General terms and conditions
As of 07/2016
SATTLER GmbH
Elastomer & Polymer Technologie
Salmuensterer Str. 1
63607 Waechtersbach
Germany
0. Validity
These terms and conditions shall apply to all present and future transactions between SATTLER GmbH (hereinafter also referred to as "Contractor") and the entrepreneurial customer (hereinafter referred to as Customer or Buyer). We shall not be bound by any deviating terms and conditions of the Customer (Buyer) which we have not expressly acknowledged, even if we do not expressly object to them despite being aware of them or deliver without reservation.
1. Offer and contract conclusion
- our offers are subject to change. Declarations, in particular verbal subsidiary agreements, promises, guarantees and other assurances by the sales staff shall only become binding upon written confirmation by SATTLER GmbH. 2.
- the contract shall only be concluded upon written confirmation of the order by the entrepreneur or upon delivery of the goods. If the order confirmation deviates from the order, the customer must object to it in writing within one week of receipt, otherwise the content of our order confirmation shall apply.
- documents belonging to the offer such as drawings, illustrations, technical data, references to standards as well as information in advertising material do not constitute warranties of characteristics unless they are expressly designated as such in writing.
- deviations of the delivery item from offers, samples, test and preliminary deliveries are permissible in accordance with the respectively valid DIN/EN/ISO standards or other relevant technical standards in the interest of SATTLER GmbH, if and to the extent that this is not unreasonable for the customer.
- our offers shall only be valid for the period specified.
2. Prices
- a binding price determination shall only be made by written order confirmation of the contractor and subject to the proviso that the order data on which the order confirmation is based remain unchanged. Unless otherwise agreed, SATTLER GmbH's prices are quoted ex our works excluding packaging in EURO plus the statutory value added tax applicable at the time of delivery, unless otherwise stated.
- packaging, postage, insurance and other shipping costs are not included and will be charged additionally. These costs shall be stated in full upon submission of the offer or order confirmation, unless weights and packaging sizes cannot be determined with certainty at that time.
3. Delivery quantity, delivery period, partial delivery, transfer of risk
- a production-related excess or short delivery of up to 10% of the ordered quantity is permissible.
- The agreed delivery period shall always apply after clarification of all technical and commercial details. In this respect, delivery periods are generally non-binding. Delivery dates shall only be binding if the delivery date has been confirmed in writing to the Purchaser as binding.
- If an action of the customer is required for the production of the work or for the execution of the delivery, the delivery period shall only commence with the complete execution of this action by the customer. Such an action is, for example, the provision of all documents required for the execution of the order, if necessary the timely, free of charge and defect-free provision of material in accordance with agreed specifications with an appropriate quantity surcharge for any rejects as well as the completion of agreed advance payments by the Purchaser.
- If the delivery period is exceeded, the Purchaser shall grant a reasonable extension of time which shall not be less than three weeks. This grace period provision shall only apply to non-binding delivery dates.
- Force majeure, operational disruptions and similar unforeseeable circumstances for which SATTLER GmbH is not responsible, insofar as they are proven to have a significant influence on the production or delivery of the delivery item, shall extend the delivery period to a reasonable extent. This shall also apply if the circumstances occur with upstream suppliers. In these cases, the purchaser is in particular not entitled to withdraw from the contract and/or to claim damages. The buyer is entitled to the legal claims in consequence of impossibility.

#### [What the exercise asks]
Using the general terms and conditions above, decide whether each statement agrees with them. Answer yes or no for each, and quote exactly the words that decide it.
1. A customer who wishes to object to an order confirmation that deviates from the order must do so in writing within two weeks of receipt.
2. A production-related short delivery of up to 10% of the ordered quantity is permissible.
3. Postage and insurance are included in the prices.

#### [Source data]
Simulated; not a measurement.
{"formula": "Sr2BN2Cl", "space_group": "Pnma", "property": "phonon spectrum", "method": {"name": "harmonic phonons by finite displacements in r²SCAN", "program": "The DFT code for the forces and phonopy 4.13 for the interpolation, with our own scripts for the force constants and sums", "known_error": "In our tests of r²SCAN on insulators without moments, the highest optical frequency at Γ, without any longitudinal shift, was typically 1.3% from the measured one (91 crystals) and the entropy at 298 K 1.2% (62), with nine in ten within about 6 and 4%, but one soft polar mode was 30% too low."}, "notes": ["The force constants are from frozen waves at 9 distinct wavevectors, on a superlattice that is at least 16 Å across.", "The LO–TO splitting is from Born charges and ε∞ found by perturbation theory with r²SCAN.", "The sums over the modes are given whether or not the crystal survives to each temperature, and leave out anharmonicity and thermal expansion.", "An instability between the calculated wavevectors could be missed, as could a weak one to a uniform strain.", "The Debye temperature is that of a Debye spectrum with the same mean frequency, and can lie far from the usual one, which rests on the sound waves.", "The dispersion's lines are in the reciprocal axes of the conventional cell, and run from Γ up to the wave that doubles the primitive cell. A point with * is interpolated, which is least sure for the lowest branches, and can make a real mode imaginary. At ζ = 0 the longitudinal modes have their shift for that direction.", "Wavevectors q are in the reciprocal axes of the conventional cell.", "The remaining notes are on the crystal's structure and ground state.", "The gap in r²SCAN is typically 20 to 30% too narrow, by our tests."], "structure": {"cell": {"a": 12.43, "b": 4.177, "c": 9.222}, "sites": [["Sr", "4c", 0.0876, 0.25, 0.1171], ["Sr", "4c", 0.1703, 0.25, 0.5596], ["B", "4c", 0.3338, 0.25, 0.3285], ["N", "4c", 0.2856, 0.25, 0.199], ["N", "4c", 0.3773, 0.25, 0.4624], ["Cl", "4c", 0.4376, 0.25, 0.8549]], "relaxed_in": "r²SCAN", "starting_structure": "a measured one from the Crystallography Open Database"}, "values": {"has_imaginary_modes": false, "highest_frequency_cm-1": 1762, "optical_frequencies_at_gamma_cm-1": [34, 51, 59, 61, 65, 67, 75, 84, 88, 102, 106, 106, 119, 119, 119, 124, 129, 136, 137, 139, 146, 150, 151, 151, 152, 156, 158, 164, 165, 174, 180, 186, 189, 224, 238, 239, 250, 253, 255, 255, 257, 262, 267, 279, 283, 291, 298, 300, 301, 302, 303, 310, 335, 585, 585, 586, 586, 622, 622, 624, 627, 1062, 1063, 1064, 1065, 1698, 1708, 1729, 1762], "frequencies_at_zone_boundary_cm-1": {"q = (1/2, 0, 0)": [22, 22, 34, 34, 58, 58, 63, 63, 71, 71, 78, 78, 94, 94, 115, 115, 116, 116, 131, 131, 138, 138, 143, 143, 150, 150, 156, 156, 159, 159, 162, 162, 184, 184, 185, 185, 237, 237, 252, 252, 257, 257, 257, 257, 263, 263, 294, 294, 298, 298, 299, 299, 303, 303, 343, 343, 585, 585, 586, 586, 623, 623, 628, 628, 1062, 1062, 1065, 1065, 1702, 1702, 1754, 1754], "q = (0, 0, 1/2)": [34, 34, 44, 44, 67, 67, 74, 74, 78, 78, 87, 87, 95, 95, 106, 106, 110, 110, 124, 124, 134, 134, 143, 143, 148, 148, 149, 149, 159, 159, 166, 166, 178, 178, 192, 192, 231, 231, 252, 252, 256, 256, 257, 257, 267, 267, 286, 286, 300, 300, 301, 301, 313, 313, 326, 326, 586, 586, 586, 586, 622, 622, 625, 625, 1063, 1063, 1065, 1065, 1726, 1726, 1761, 1761], "q = (1/2, 0, 1/2)": [38, 38, 47, 47, 60, 60, 62, 62, 83, 83, 95, 95, 98, 98, 108, 108, 109, 109, 113, 113, 143, 143, 145, 145, 146, 146, 149, 149, 158, 158, 166, 166, 182, 182, 186, 186, 229, 229, 251, 251, 252, 252, 256, 256, 274, 274, 286, 286, 300, 300, 301, 301, 311, 311, 328, 328, 586, 586, 586, 586, 623, 623, 625, 625, 1063, 1063, 1065, 1065, 1728, 1728, 1754, 1754], "q = (0, 1/2, 1/2)": [72, 72, 79, 79, 81, 81, 92, 92, 101, 101, 102, 102, 112, 112, 121, 121, 139, 139, 147, 147, 149, 149, 151, 151, 158, 158, 162, 162, 170, 170, 171, 171, 179, 179, 189, 189, 224, 224, 226, 226, 238, 238, 240, 240, 252, 252, 252, 252, 301, 301, 314, 314, 354, 354, 358, 358, 597, 597, 598, 598, 621, 621, 622, 622, 1060, 1060, 1060, 1060, 1694, 1694, 1702, 1702], "q = (0, 1/2, 0)": [73, 73, 77, 77, 81, 81, 93, 93, 96, 96, 105, 105, 113, 113, 120, 120, 142, 142, 143, 143, 149, 149, 150, 150, 150, 150, 154, 154, 162, 162, 173, 173, 187, 187, 199, 199, 224, 224, 226, 226, 238, 238, 241, 241, 250, 250, 254, 254, 309, 309, 311, 311, 349, 349, 357, 357, 597, 597, 598, 598, 621, 621, 622, 622, 1060, 1060, 1061, 1061, 1694, 1694, 1701, 1701], "q = (1/2, 1/2, 0)": [74, 74, 74, 74, 86, 86, 86, 86, 103, 103, 103, 103, 115, 115, 115, 115, 142, 142, 142, 142, 148, 148, 148, 148, 154, 154, 154, 154, 171, 171, 171, 171, 190, 190, 190, 190, 225, 225, 225, 225, 240, 240, 240, 240, 252, 252, 252, 252, 310, 310, 310, 310, 353, 353, 353, 353, 598, 598, 598, 598, 621, 621, 621, 621, 1060, 1060, 1060, 1060, 1698, 1698, 1698, 1698], "q = (1/2, 1/2, 1/2)": [74, 74, 74, 74, 88, 88, 88, 88, 103, 103, 103, 103, 114, 114, 114, 114, 143, 143, 143, 143, 151, 151, 151, 151, 162, 162, 162, 162, 172, 172, 172, 172, 181, 181, 181, 181, 225, 225, 225, 225, 239, 239, 239, 239, 252, 252, 252, 252, 308, 308, 308, 308, 356, 356, 356, 356, 597, 597, 597, 597, 621, 621, 621, 621, 1060, 1060, 1060, 1060, 1698, 1698, 1698, 1698]}, "dispersion_cm-1": {"(ζ, 0, 0)": {"ζ = 0": [0, 0, 0, 34, 51, 59, 61, 65, 67, 75, 84, 88, 102, 106, 106, 119, 119, 119, 124, 129, 136, 137, 139, 146, 150, 151, 152, 154, 156, 158, 164, 174, 178, 180, 186, 189, 238, 239, 250, 253, 255, 255, 257, 258, 262, 267, 283, 291, 298, 300, 301, 302, 303, 309, 335, 349, 585, 585, 586, 586, 622, 624, 627, 628, 1062, 1063, 1064, 1065, 1698, 1708, 1743, 1762], "ζ = 1/4*": [13, 17, 29, 33, 49, 54, 60, 67, 72, 74, 84, 87, 91, 100, 111, 117, 118, 118, 122, 136, 138, 139, 145, 145, 149, 150, 150, 154, 156, 158, 167, 169, 178, 182, 187, 188, 238, 238, 250, 253, 254, 256, 257, 259, 261, 265, 288, 292, 298, 299, 299, 302, 303, 306, 337, 347, 585, 585, 586, 586, 622, 624, 627, 628, 1062, 1063, 1064, 1065, 1699, 1705, 1747, 1760], "ζ = 1/2": [22, 22, 34, 34, 58, 58, 63, 63, 71, 71, 78, 78, 94, 94, 115, 115, 116, 116, 131, 131, 138, 138, 143, 143, 150, 150, 156, 156, 159, 159, 162, 162, 184, 184, 185, 185, 237, 237, 252, 252, 257, 257, 257, 257, 263, 263, 294, 294, 298, 298, 299, 299, 303, 303, 343, 343, 585, 585, 586, 586, 623, 623, 628, 628, 1062, 1062, 1065, 1065, 1702, 1702, 1754, 1754]}, "(0, ζ, 0)": {"ζ = 0": [0, 0, 0, 34, 51, 59, 61, 65, 67, 75, 84, 88, 102, 106, 106, 119, 119, 119, 124, 129, 136, 139, 146, 150, 151, 151, 152, 153, 156, 158, 164, 165, 174, 180, 186, 189, 224, 238, 239, 253, 255, 255, 257, 262, 267, 279, 283, 291, 293, 298, 300, 301, 302, 310, 335, 353, 585, 585, 586, 602, 622, 622, 624, 627, 1062, 1063, 1064, 1065, 1698, 1708, 1729, 1762], "ζ = 1/4*": [53, 53, 65, 65, 67, 78, 78, 79, 88, 90, 99, 99, 105, 114, 120, 123, 131, 133, 135, 137, 142, 143, 145, 148, 151, 151, 155, 156, 159, 162, 162, 168, 175, 182, 182, 184, 225, 233, 234, 236, 242, 245, 249, 257, 261, 262, 263, 268, 299, 306, 325, 329, 330, 334, 338, 346, 592, 592, 593, 602, 621, 622, 623, 624, 1061, 1061, 1062, 1062, 1693, 1698, 1713, 1735], "ζ = 1/2": [73, 73, 77, 77, 81, 81, 93, 93, 96, 96, 105, 105, 113, 113, 120, 120, 142, 142, 143, 143, 149, 149, 150, 150, 150, 150, 154, 154, 162, 162, 173, 173, 187, 187, 199, 199, 224, 224, 226, 226, 238, 238, 241, 241, 250, 250, 254, 254, 309, 309, 311, 311, 349, 349, 357, 357, 597, 597, 598, 598, 621, 621, 622, 622, 1060, 1060, 1061, 1061, 1694, 1694, 1701, 1701]}, "(0, 0, ζ)": {"ζ = 0": [0, 0, 0, 34, 51, 59, 61, 65, 67, 75, 84, 88, 102, 106, 106, 119, 119, 119, 124, 129, 136, 137, 139, 146, 150, 151, 151, 152, 158, 164, 165, 172, 174, 180, 186, 189, 224, 239, 250, 253, 255, 255, 257, 262, 263, 267, 279, 290, 298, 300, 301, 302, 303, 310, 335, 335, 585, 585, 586, 586, 622, 622, 625, 627, 1062, 1063, 1064, 1065, 1708, 1729, 1762, 1762], "ζ = 1/4*": [18, 23, 41, 51, 51, 57, 61, 68, 73, 73, 87, 89, 95, 103, 107, 116, 117, 117, 123, 128, 132, 140, 141, 141, 148, 149, 150, 150, 159, 161, 162, 172, 177, 178, 190, 190, 225, 238, 250, 253, 254, 255, 257, 263, 264, 266, 281, 289, 298, 300, 301, 303, 305, 314, 329, 332, 585, 586, 586, 586, 622, 622, 625, 627, 1062, 1063, 1064, 1065, 1715, 1729, 1762, 1762], "ζ = 1/2": [34, 34, 44, 44, 67, 67, 74, 74, 78, 78, 87, 87, 95, 95, 106, 106, 110, 110, 124, 124, 134, 134, 143, 143, 148, 148, 149, 149, 159, 159, 166, 166, 178, 178, 192, 192, 231, 231, 252, 252, 256, 256, 257, 257, 267, 267, 286, 286, 300, 300, 301, 301, 313, 313, 326, 326, 586, 586, 586, 586, 622, 622, 625, 625, 1063, 1063, 1065, 1065, 1726, 1726, 1761, 1761]}}, "density_of_states": {"bin_width_cm-1": 100, "percent_of_modes": [16, 34, 18, 9, 0, 5, 6, 0, 0, 0, 6, 0, 0, 0, 0, 0, 2, 4]}, "mean_frequency_cm-1": 361, "mean_frequency_by_element_cm-1": {"Sr": 128, "B": 765, "N": 499, "Cl": 148}, "debye_temperature_of_the_mean_frequency_K": 693, "widest_gap_cm-1": 627, "branch_groups": [{"branches": 36, "range_cm-1": [0, 199], "kinetic_energy_percent": {"Sr": 61, "Cl": 33}}, {"branches": 20, "range_cm-1": [222, 358], "kinetic_energy_percent": {"N": 73, "B": 16, "Sr": 10}}, {"branches": 4, "range_cm-1": [585, 602], "kinetic_energy_percent": {"B": 62, "N": 38}}, {"branches": 4, "range_cm-1": [621, 628], "kinetic_energy_percent": {"B": 74, "N": 25}}, {"branches": 4, "range_cm-1": [1060, 1065], "kinetic_energy_percent": {"N": 100}}, {"branches": 4, "range_cm-1": [1692, 1762], "kinetic_energy_percent": {"B": 72, "N": 28}}], "zero_point_energy_meV_per_atom": 67.1, "vibrational_free_energy_meV_per_atom": {"50 K": 67, "100 K": 64, "200 K": 49, "298 K": 27, "600 K": -81, "1000 K": -277}, "vibrational_entropy_J_per_K_mol_atoms": {"50 K": 2.7, "100 K": 8.5, "200 K": 18.7, "298 K": 26.1, "600 K": 41.0, "1000 K": 52.9}, "isochoric_heat_capacity_J_per_K_mol_atoms": {"50 K": 5.3, "100 K": 11.7, "200 K": 17.3, "298 K": 19.7, "600 K": 22.6, "1000 K": 23.9}, "isochoric_specific_heat_at_298_K_J_per_g_K": 0.474, "mean_on_site_force_constant_N_per_m": {"Sr": 104, "B": 570, "N": 341, "Cl": 49}, "rms_displacement_along_one_axis_at_298_K_Å": {"Sr": 0.104, "B": 0.099, "N": 0.112, "Cl": 0.119}, "rms_displacement_along_one_axis_at_0_K_Å": {"Sr": 0.044, "B": 0.061, "N": 0.064, "Cl": 0.059}, "rms_displacement_by_axis_at_298_K_Å": {"Sr": {"a": 0.101, "b": 0.095, "c": 0.115}, "B": {"a": 0.098, "b": 0.102, "c": 0.098}, "N": {"a": 0.119, "b": 0.111, "c": 0.106}, "Cl": {"a": 0.124, "b": 0.116, "c": 0.116}}}, "ground_state": {"method": "r²SCAN", "program": "dft", "energy_above_hull_meV_per_atom": 0, "magnetic_order": "none"}, "notes_on_the_results": {"notes": ["The optical frequencies at Γ are without the shift of the longitudinal modes, which takes none above the highest.", "The zone's boundary is listed only where a wave doubles the cell. The softest mode there has 72% of its kinetic energy on Sr, 14% on Cl and 11% on N, and moves the atoms mostly along c."]}, "run_times": {"this_property": ["r²SCAN single point (24 atoms, 48 k-points): 29 s on 4 vCPUs (AMD EPYC).", "r²SCAN single point, 133 runs: from 11 s (24 atoms, 48 k-points) to 3.3 min (96 atoms, 12 k-points) on 16 vCPUs, summing to 96 min.", "r²SCAN DFPT permittivity and Born charges with their ground state (24 atoms, 20 k-points, further k-points of its own for the field's response): 12 s on 16 vCPUs (AMD EPYC).", "phonopy, phonon spectrum and thermal properties from given force constants (24 atoms): 6 s on 4 vCPUs (AMD EPYC).", "phonopy, phonon density of states from given force constants (24 atoms): 3 s on 4 vCPUs (AMD EPYC).", "phonopy, phonon dispersion from given force constants (24 atoms): 2 s on 4 vCPUs (AMD EPYC).", "Together these used 26 vCPU-hours."]}}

#### [Task output]
1. No: "the customer must object to it in writing within one week of receipt"
2. Yes: "a production-related excess or short delivery of up to 10% of the ordered quantity is permissible"
3. No: "packaging, postage, insurance and other shipping costs are not included and will be charged additionally"